Unlike clustering or dimensionality reduction, anomaly detection does not group points — it separates the standard from the strange. Because anomalies are rare and often unlabelled, most practical methods are unsupervised.

6.3.3.1. The Core Idea#

The unifying principle across almost all anomaly detection methods is:

Normal points live in dense, well-connected regions of the feature space. Anomalies are isolated, sparse, or geometrically extreme.

Methods differ in how they measure “isolation”:

Method	How it measures isolation
Z-Score / IQR	Distance from the mean / median in standard deviation units
Isolation Forest	Anomalies are easier to isolate with random cuts in the feature space
Local Outlier Factor (LOF)	A point’s density compared to its neighbours

6.3.3.2. Isolation Forest#

Isolation Forest is the most practical general-purpose algorithm for tabular data. The core insight is counterintuitive: anomalies are easier to isolate than normal points.

Build a random tree by repeatedly choosing a random feature and a random split value. Normal points, hidden deep in dense regions, require many splits to be isolated. Anomalies, being extreme or sparse, get isolated in just a few splits.

The anomaly score is the average depth across many trees:

\[s(\mathbf{x}, n) = 2^{-\frac{\mathbb{E}[h(\mathbf{x})]}{c(n)}}\]

where \(h(\mathbf{x})\) is the average isolation path length and \(c(n)\) is the expected path length for a random point in a dataset of size \(n\). A score near 1 indicates a likely anomaly; a score near 0.5 indicates normality.

from sklearn.ensemble import IsolationForest

iso = IsolationForest(contamination=0.05, random_state=42)
iso.fit(X_train)
scores  = iso.decision_function(X_test)  # higher → more normal
labels  = iso.predict(X_test)             # +1 = normal, -1 = anomaly

6.3.3.3. Local Outlier Factor#

LOF compares the local density of a point to the densities of its \(k\) nearest neighbours. If a point is much less dense than its neighbours, it is likely an outlier.

\[\text{LOF}_k(\mathbf{x}) = \frac{\text{mean local density of neighbours}}{\text{local density of } \mathbf{x}}\]

LOF \(\approx 1\) → normal.
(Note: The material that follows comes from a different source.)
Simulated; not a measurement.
{"series": "insertion in a surface bond, as the reaction changes (crystal: Ge; face: (111); cover of the other sites: H; at a surface Ge atom)", "what_changes": "the reaction", "about": "These values are gathered from the members' own records, and the series may have further members that aren't given here. A pair of members is compared in the methods that have both. The methods disagree on it if two put it in opposite orders, each by more than any stated margin, and it's otherwise too close to tell if one is within that margin. Signs are counted likewise. A percentage is null where the mean size is within the margin. Agreement between methods doesn't show that they're right.", "quantities": [{"quantity": "the largest rise on the whole way from the reactants to the products, any desorption included, in eV", "methods_and_checks": ["Plane-wave PAW DFT on slabs in the DFT code, with no zero-point terms. A learned potential proposed the structures, r²SCAN+rVV10 converged them, and any other method is a single point on those. This sort of step hasn't been checked against measurements. Where 19 of our saddles' energies from the gas were set against experiments, mostly for small molecules on silicon and metals, r²SCAN+rVV10 was off by 0.38 eV on average (76% of their mean size), and too low in 18. On the same structures the error was 0.30 eV (59%) in rev-vdW-DF2, 0.28 eV (56%) in RPBE. RPBE has no dispersion term, so can put a state that dispersion binds, as it does a large adsorbed molecule, far too high. The methods' agreement is therefore also counted without it. A value “on a cluster” is a hybrid's on the slab, corrected to the named method on a cluster that is cut from it, and so isn't independent of that hybrid's."], "members": [{"member": "GeH₂(g) + H* → GeH₃*", "note": "Its own record lists a doubt.", "r²SCAN+rVV10": 0.03, "CCSD(T) on a cluster": 0.1, "HSE06-D3(BJ)": 0.07, "rev-vdW-DF2": 0.04, "RPBE": 0.04, "ωB97M-V": 0.14}, {"member": "SiHSiH₃(g) + H* → SiH₂(SiH₃)*", "note": "No saddle was found. Its own record lists a doubt.", "r²SCAN+rVV10": 0.0}, {"member": "SiH₂(g) + H* → SiH₃*", "note": "No saddle was found. Its own record lists a doubt.", "r²SCAN+rVV10": 0.0}]}, {"quantity": "the reaction energy, in eV", "methods_and_checks": ["Plane-wave PAW DFT on slabs in the DFT code, with no zero-point terms. A learned potential proposed the structures, r²SCAN+rVV10 converged them, and any other method is a single point on those. This sort of step hasn't been checked against measurements. Where 19 of our saddles' energies from the gas were set against experiments, mostly for small molecules on silicon and metals, r²SCAN+rVV10 was off by 0.38 eV on average (76% of their mean size), and too low in 18. On the same structures the error was 0.30 eV (59%) in rev-vdW-DF2, 0.28 eV (56%) in RPBE. RPBE has no dispersion term, so can put a state that dispersion binds, as it does a large adsorbed molecule, far too high. The methods' agreement is therefore also counted without it. A value “on a cluster” is a hybrid's on the slab, corrected to the named method on a cluster that is cut from it, and so isn't independent of that hybrid's."], "members": [{"member": "GeH₂(g) + H* → GeH₃*", "note": "Its own record lists a doubt.", "r²SCAN+rVV10": -2.41, "CCSD(T) on a cluster": -2.25, "HSE06-D3(BJ)": -2.45, "rev-vdW-DF2": -2.13, "RPBE": -1.76, "ωB97M-V": -2.15}, {"member": "SiHSiH₃(g) + H* → SiH₂(SiH₃)*", "note": "Its own record lists a doubt.", "r²SCAN+rVV10": -3.14, "CCSD(T) on a cluster": -3.02, "HSE06-D3(BJ)": -3.29, "rev-vdW-DF2": -2.92, "RPBE": -2.43, "ωB97M-V": -2.94}, {"member": "SiH₂(g) + H* → SiH₃*", "note": "Its own record lists a doubt.", "r²SCAN+rVV10": -3.11, "CCSD(T) on a cluster": -2.89, "HSE06-D3(BJ)": -3.17, "rev-vdW-DF2": -2.88, "RPBE": -2.57, "ωB97M-V": -2.83}], "agreement": {"margin": 0.03, "all methods but CCSD(T) on a cluster and RPBE": {"on_each_member's_sign": {"agree": 3, "disagree": 0}, "on_each_pair's_order": {"agree": 2, "disagree": 0, "too_close_to_tell": 1}}, "all methods": {"on_each_member's_sign": {"agree": 3, "disagree": 0}, "on_each_pair's_order": {"agree": 2, "disagree": 1}}, "HSE06-D3(BJ) against r²SCAN+rVV10": {"on_each_member's_sign": {"agree": 3, "disagree": 0}, "on_each_pair's_order": {"agree": 2, "disagree": 0, "too_close_to_tell": 1}, "mean_difference": -0.0833, "mean_absolute_difference_as_percent_of_the_mean_size": 2.9, "mean_absolute_difference_in_changes_between_members_as_percent_of_their_mean_size": 15.1}, "rev-vdW-DF2 against r²SCAN+rVV10": {"on_each_member's_sign": {"agree": 3, "disagree": 0}, "on_each_pair's_order": {"agree": 2, "disagree": 0, "too_close_to_tell": 1}, "mean_difference": 0.243, "mean_absolute_difference_as_percent_of_the_mean_size": 8.4, "mean_absolute_difference_in_changes_between_members_as_percent_of_their_mean_size": 8.2}, "ωB97M-V against r²SCAN+rVV10": {"on_each_member's_sign": {"agree": 3, "disagree": 0}, "on_each_pair's_order": {"agree": 2, "disagree": 0, "too_close_to_tell": 1}, "mean_difference": 0.247, "mean_absolute_difference_as_percent_of_the_mean_size": 8.5, "mean_absolute_difference_in_changes_between_members_as_percent_of_their_mean_size": 11.0}, "CCSD(T) on a cluster against r²SCAN+rVV10": {"on_each_member's_sign": {"agree": 3, "disagree": 0}, "on_each_pair's_order": {"agree": 2, "disagree": 0, "too_close_to_tell": 1}, "mean_difference": 0.167, "mean_absolute_difference_as_percent_of_the_mean_size": 5.8, "mean_absolute_difference_in_changes_between_members_as_percent_of_their_mean_size": 13.7}, "RPBE against r²SCAN+rVV10": {"on_each_member's_sign": {"agree": 3, "disagree": 0}, "on_each_pair's_order": {"agree": 2, "disagree": 0, "too_close_to_tell": 1}, "mean_difference": 0.633, "mean_absolute_difference_as_percent_of_the_mean_size": 21.9, "mean_absolute_difference_in_changes_between_members_as_percent_of_their_mean_size": 23.3}}}]}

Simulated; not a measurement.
{"formula": "Na2Mo3Te3O16", "space_group": "C2", "property": "piezoelectric response", "method": {"name": "r²SCAN, from the Berry phases and stresses of strained cells, the Born charges and the vibrations at Γ, at 0 K", "program": "dft", "known_error": "In our tests of r²SCAN on three crystals like wurtzite, d₃₃ was 2 to 20% from the measured one, and a soft crystal's coefficients, or those whose electrons' and atoms' parts largely cancel, can be much further off."}, "notes": ["The coefficients are the independent ones of one domain, in Voigt's notation, with x along a and y in the plane of a and b. e is for a held strain, and d for a free crystal. Both change sign in the inverted crystal.", "The values leave out spin–orbit coupling.", "The remaining notes are on the crystal's structure and ground state.", "The gap in r²SCAN is typically 20 to 30% too narrow, by our tests."], "caution": "Some of these results are doubtful; see the notes after them.", "values": {"largest_longitudinal_e_C_per_m2": null, "largest_longitudinal_d_pC_per_N": null, "largest_shear_d_pC_per_N": null, "size_of_hydrostatic_d_pC_per_N": null, "largest_longitudinal_g_mV_m_per_N": null, "largest_thickness_coupling_k2_percent": null, "largest_shear_thickness_coupling_k2_percent": null, "largest_clamped_film_e31f_C_per_m2": null, "largest_harvesting_figure_GPa": null, "e_C_per_m2": null, "d_pC_per_N": null}, "structure": {"cell": {"a": 10.382, "b": 11.29, "c": 7.301, "beta": 127.9}, "sites": [["Na", "2a", 0, 0, 0], ["Na", "2b", 0, 0.3991, 0.5], ["Mo", "2a", 0, 0.4961, 0], ["Mo", "4c", 0.227, 0.6572, 0.4795], ["Te", "2b", 0, 0.9078, 0.5], ["Te", "4c", 0.2194, 0.7454, 1.0005], ["O", "4c", 0.0274, 0.6504, 0.8388], ["O", "4c", 0.0529, 0.4028, 0.8673], ["O", "4c", 0.0629, 0.1595, 0.3244], ["O", "4c", 0.0977, 0.8863, 0.8427], ["O", "4c", 0.1622, 0.794, 0.5693], ["O", "4c", 0.1871, 0.5541, 0.6126], ["O", "4c", 0.2153, 0.5432, 0.2643], ["O", "4c", 0.2416, 0.7848, 0.2656]], "relaxed_in": "r²SCAN", "starting_structure": "a measured one from the Crystallography Open Database"}, "ground_state": {"method": "r²SCAN", "program": "dft", "energy_above_hull_meV_per_atom": 9, "magnetic_order": "none"}, "notes_on_the_results": {"notes": ["The numbers that follow are only as calculated, and are too unsure to count as results. A small error in the forces would change the coefficients e by more than a quarter, mostly through the vibration at 15 cm⁻¹. That vibration's kinetic energy is 80% Na and 11% O.", "Piezoelectric stress coefficients, with x along a and y in the plane of a and b: e₁₄ = 0.29, e₁₆ = −0.74, e₂₁ = −0.96, e₂₂ = −0.90, e₂₃ = −0.98, e₂₅ = 0.02, e₃₄ = 1.22 and e₃₆ = −0.31 C/m². Strain coefficients, for a free crystal, as calculated but too unsure to count: d₁₄ = 23.4, d₁₆ = −32.2, d₂₁ = −8.9, d₂₂ = −8.2, d₂₃ = −9.8, d₂₅ = −1.8, d₃₄ = 71.1 and d₃₆ = −24.5 pC/N.", "Elastic constants, with the atoms free and no field: C₁₁ = 55.2, C₁₂ = 25.1, C₁₃ = 27.7, C₂₂ = 60.2, C₂₃ = 18.0, C₃₃ = 60.0, C₄₄ = 18.8, C₅₅ = 27.6, C₆₆ = 26.4, C₁₅ = −6.2, C₂₅ = 2.1, C₃₅ = −3.1 and C₄₆ = 4.8 GPa.", "The longitudinal e is largest in size along (x, y, z) = (0.71, 0.71, 0.00), at −1.18 C/m². Of that, −0.02 comes from the electrons with the atoms held, and −1.16 from the atoms' shifts.", "A plate's most nearly longitudinal thickness vibration has a coupling k² of up to 14.9%, with the plate's normal along (x, y, z) = (−0.57, 0.82, 0.12). Along it, the stiffness against stretching is 66 GPa. A shear thickness vibration's k² is up to 12.0%, with the normal along (x, y, z) = (−0.98, 0.00, 0.18). Its motion is along (x, y, z) = (0.00, 1.00, 0.00), with an e of 0.67 C/m² in size and a stiffness at zero field of 24.5 GPa.", "A clamped film's transverse coefficient e₃₁,f is too unsure to count as a result, since a small error in the forces would change it by more than a quarter.", "The strain coefficients d are too unsure to count one by one, since together they would change by more than a quarter with C₁₁, C₂₂, … C₆₆ each 1 GPa stiffer and the vibrations stiffer by their likely error. Most of that change comes from the vibrations, the lowest of which is at 15 cm⁻¹. So stiffened, the largest longitudinal d would be 15.5 pC/N and the largest shear coefficient would be 25.8 pC/N. A plate's largest voltage coefficient g is less sensitive, and is 117 mV m/N in size, with the field along (x, y, z) = (−0.70, −0.70, 0.14). The hydrostatic coefficient, which is the polarisation that an equal pressure on all sides gives, is less sensitive, and is 26.9 pC/N in size. For a field along the polar axis, in whichever sense gives the larger result, the least of the three principal strain coefficients is 8.2 pC/N, so the crystal swells in every direction.", "Those oversensitive figures came out as follows: e₃₁,f 1.84 C/m², e₃₁,f²/ε 6.1 GPa, the largest longitudinal d 22.2 pC/N and the largest shear coefficient 75.6 pC/N.", "The lowest vibration at Γ, at 15 cm⁻¹, is too near zero to tell whether the crystal would distort."]}, "run_times": {"this_property": ["r²SCAN DFPT Γ-point phonons, permittivity and Born charges with their ground state (24 atoms, 48 k-points, further k-points of its own for the field's response): 3.7 min on 16 vCPUs (Intel Xeon).", "r²SCAN single point with Berry-phase polarisation, 5 runs (24 atoms, 4×4×4 k-mesh): 51 to 65 s each on 4 vCPUs (Intel Xeon), summing to 4.6 min.", "r²SCAN single point with Berry-phase polarisation, 4 runs (24 atoms, 4×4×4 k-mesh): 23 to 28 s each on 16 vCPUs (Intel Xeon), summing to 98 s.", "Together these used 1.7 vCPU-hours."]}}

LOF \(\gg 1\) → anomaly.

LOF is particularly good at detecting contextual anomalies — points that are technically within the range of the data as a whole but are anomalous relative to their local neighbourhood.

from sklearn.neighbors import LocalOutlierFactor

lof    = LocalOutlierFactor(n_neighbors=20, contamination=0.05)
labels = lof.fit_predict(X)   # +1 = normal, -1 = anomaly
scores = -lof.negative_outlier_factor_

6.3.3.4. Example#

iso = IsolationForest(contamination=0.06, random_state=42)
iso_labels = iso.fit_predict(X_sc)

lof = LocalOutlierFactor(n_neighbors=20, contamination=0.06)
lof_labels = lof.fit_predict(X_sc)

fig, axes = plt.subplots(1, 3, figsize=(18, 5))
datasets  = [
    (y_true,     'True Labels'),
    (iso_labels, 'Isolation Forest'),
    (lof_labels, 'Local Outlier Factor'),
]

for ax, (labels, title) in zip(axes, datasets):
    colors = np.where(labels == -1, 'tomato', 'steelblue')
    ax.scatter(X_sc[:, 0], X_sc[:, 1], c=colors,
               edgecolors='k', linewidths=0.4, s=40, alpha=0.8)
    n_detected = (labels == -1).sum()
    ax.set_title(f'{title}\n(detected anomalies = {n_detected})',
                 fontsize=12, fontweight='bold')
    ax.grid(True, alpha=0.3)
    # Legend
    from matplotlib.patches import Patch
    ax.legend(handles=[Patch(color='steelblue', label='Normal'),
                        Patch(color='tomato', label='Anomaly')],
              fontsize=9)

plt.suptitle('Anomaly Detection Methods Comparison', fontsize=14, fontweight='bold')
plt.tight_layout()
plt.show()

# Accuracy
from sklearn.metrics import f1_score
for name, labels in [('Isolation Forest', iso_labels), ('LOF', lof_labels)]:
    f1 = f1_score(y_true, labels, pos_label=-1)
    prec = (labels[y_true == -1] == -1).mean()
    rec  = (labels[y_true == -1] == -1).mean()
    print(f"{name:20s}  Anomaly F1 = {f1:.2f}  |  Precision = {prec:.2f}")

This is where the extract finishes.